Duluth, Minn. — Bob James has a video camera in his front window. It runs 24 hours a day to keep an eye on his yard signs.
He's sick and tired of people stealing them, and painting on them.
He lives on one of Duluth's busiest streets, and his front yard is full of Bush signs. He made a lot of them himself. There's two really big signs, made from four-by-eight sheets of plywood.
"We've had signs stolen, signs knocked down in broad daylight," James says. " We've had 'war' spray-painted on them; we've had a swastika spray-painted on the front sidewalk. 'Liar.' 'Nazi.' All these different things spray-painted on there. It's just shy of domestic terrorism, I think."
Bob James was especially upset about the swastika on the sidewalk. After that incident, three teenage boys went to the police and confessed.
They said they were sorry for what they'd done. They said they didn't mean any harm to Bob James.
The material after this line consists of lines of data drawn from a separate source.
Simulation summary

GeMoTe3, sheet
functional: PBE
remark: not the ground state; doubtful: a missing or small moment may come from starting with too little spin, or none
ionization energy: 4.48 eV

GeSb2S4, 2D slab
functional: HSE06@PBE
remark: doubtful
ionization energy: 6.07 eV

WSeTe, sheet, +4.5% biaxial strain in its plane
functional: PBEsol
remark: doubtful
ionization energy: 4.70 eV

In2S3, 2D slab
functional: TPSS
ionization energy: 5.93 eV

MnSb2F12, 2D slab, +0.75% uniaxial strain in its plane, at right angles to a shortest lattice vector
functional: r2SCAN
ionization energy: 8.54 eV

MoSe2, 2D slab, on the lattice of MoS2
functional: RPBE
ionization energy: 5.14 eV

KBiCl4, 2D slab
functional: PBE
ionization energy: 7.41 eV

H4MgCdO4, sheet, +4% biaxial strain in its plane
functional: PBEsol
ionization energy: 4.32 eV

ZrPtS4, sheet
functional: PBEsol
ionization energy: 5.91 eV

GeBi2Te4, 2D slab
functional: SCAN
remark: doubtful
ionization energy: 5.39 eV

Sn2SSe, sheet
functional: rev-vdW-DF2
remark: doubtful
ionization energy: 4.56 eV

SnHgSeTe, 2D slab
functional: LDA
remark: doubtful
ionization energy: 4.67 eV

P, sheet
functional: r2SCAN
ionization energy: 6.40 eV

GeSe2, sheet, +3.2% biaxial strain in its plane
functional: revTPSS
ionization energy: 5.96 eV

ScSbSeSTe, 2D slab, +2% biaxial strain in its plane
functional: PBE
remark: doubtful
ionization energy: 6.14 eV

CdF2, 2D slab, +3% biaxial strain in its plane
functional: PBE
ionization energy: 8.62 eV

SnGeBi4Te8, 2D slab
functional: r2SCAN
ionization energy: 5.11 eV

Sn2PtSSe5, sheet
functional: LDA
remark: doubtful
ionization energy: 5.88 eV

BiTeI, sheet
functional: PW91
remark: doubtful
ionization energy: 5.71 eV

SnGeS2, 2D slab, +1.5% uniaxial strain in its plane, at right angles to a shortest lattice vector, other dimensions held
functional: HSE06@PBE
ionization energy: 5.17 eV

SnS, 2D slab
functional: PBE
ionization energy: 4.63 eV

InS, sheet, +2.4% uniaxial strain along a shortest lattice vector, other dimensions held
functional: AM05
ionization energy: 6.23 eV

SnCdS2, 2D slab, on the lattice of SnCdSe2
functional: vdW-DF-cx
remark: doubtful
ionization energy: 5.88 eV

MoS2, 2D slab, +3% uniaxial strain along a shortest lattice vector
functional: r2SCAN
ionization energy: 6.01 eV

They just wanted to criticize President Bush. They said they painted the swastika because they think Bush is like a Nazi because he uses nationalism to push his cause.
The boys now face very serious charges. Under Minnesota law, criminal damage to property valued at more than $500 is a felony. Based on the hourly pay for professional sign painters, Bob James says his signs are worth nearly $800. The St. Louis County attorney charged each boy with a felony.
Peter Wold is president of the Minnesota Association of Criminal Defense Lawyers. He says he would question the value of the signs, but he says a more compelling defense would call attention to the boys' behavior after the vandalism.
"These kids apparently went to the newspaper and turned themselves in, and made an apology without coercion from the court system; they did it on their own," he says. "And to end up with the most serious charges filed after that type of action is a little bit surprising, I think."
But an apology is not what Bob James wants.
"What I guess I'm looking for is some sort of accountability for those kids," he says. They're 16, 17, years old. They should know what right and wrong is by the time they're juniors and seniors in high school. This was wrong."
Bob James' signs have been causing a stir ever since he put them up, back in August. The city said they were too big and he'd have to take them down. But he told the city that would violate his freedom of speech, and the city backed off.
At the Republican headquarters in Duluth, volunteer Lorna Burda says people are complaining more than usual this year about losing their lawn signs.
"People have come in to our office here within the last few weeks, saying their signs are stolen," she says. "They're saying all the signs along a certain highway have been stolen - the Bush signs - but it seems the Kerry signs remain up."
Down the street at the DFL headquarters, office manager Terri Griffiths says Kerry signs are disappearing too, but no more than usual.
And she says the cluster of Bush signs in Bob James' yard is having some unintended consequences.
"I think it's backfired on him," she says. "A lot of people have come in and said that's the reason why they want a yard sign. There's a doctor that comes in once or twice a week, takes ten signs, and canvasses for lawn sign locations for us."
Griffiths says she's given out more than twice as many lawn signs as four years ago.